You should read how the first circuit works to see why a re-arrangment will not work.
The LEDs in the first circuit produce a chasing pattern similar the running LEDs display in video shops.
In fact the effect is called: "Running Hole." All transistors will try to come on at the same time when the power is applied, but some will be faster due to their internal characteristics and some will get a different turn-on current due to the exact value of the 22u electrolytics. The last 22u will delay the voltage-rise to the base of the first transistor and make the circuit start reliably.
The 22u's between each of the transistors have a secondary purpose. They keep the next transistor OFF when the previous is ON. They do this by providing a negative voltage on the base.
This feature is not possible in the second circuit you used. That is why it will not work.
What FET's are you using?
If you are using 2N7000 the 1M resistors will need to be 47k and the 2u2 can be 10u or 22u
Have you done this:
The circuit relies on discharging the 2u2 via the 1M resistor and the voltage characteristic of the FET gate.

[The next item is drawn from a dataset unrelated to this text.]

Crystal	System	Functional	Remark	tr(ε^S)/3 (static, relative)	Minimum principal static dielectric constant (clamped, constant strain)	Median principal value of the static relative permittivity tensor, constant strain	Largest principal static relative permittivity ε^S
t-phase HfO2 (P42/nmc) doped with 3.12% Sc (cation-site basis) and 1.56% F (anion-site basis)	zero stress, one Hf31ScO63F special quasirandom structure (SQS)	DFT-PBEsol	the same calculation in r2SCAN+rVV10 missed its lab check; linear only in small fields; functionals disagree widely	108.1	18.2	112.2	193.8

You will have to see how long it takes to charge the 2u2 by taking the 1M to positive (via a LED) then take it directly to 0v to see how long it takes to turn the LED off. Do this as a separate, individual, section. Reduce the 1M to 47k if the circuit does not work.
You should put a resistor in parallel with the LEDs. I suggest 10 kΩ or so.
At really low currents, the voltage across an LED will be nearly its forward voltage (Vf). So an LED rated at 2 V might be 1.6 V at less than 1 μA. Just for fun, at no current an LED with a Vf or 2 V will have a voltage across it of around 1.6 V in bright light.
If you are running at 5 V, and loosing 1.6 V across your LEDs, you do not have the 4 V needed to turn on the IRF630B.
The 10 kΩ resistor will only have 10 mV across it at 1 μA, and it will absorb any current generated by the LED in bright light. That means you will get the full 5 V to turn on the IRF630B. When the LED is powered up, there will only be about 0.2 mA though the 10 kΩ resistor, so you won't loose much power.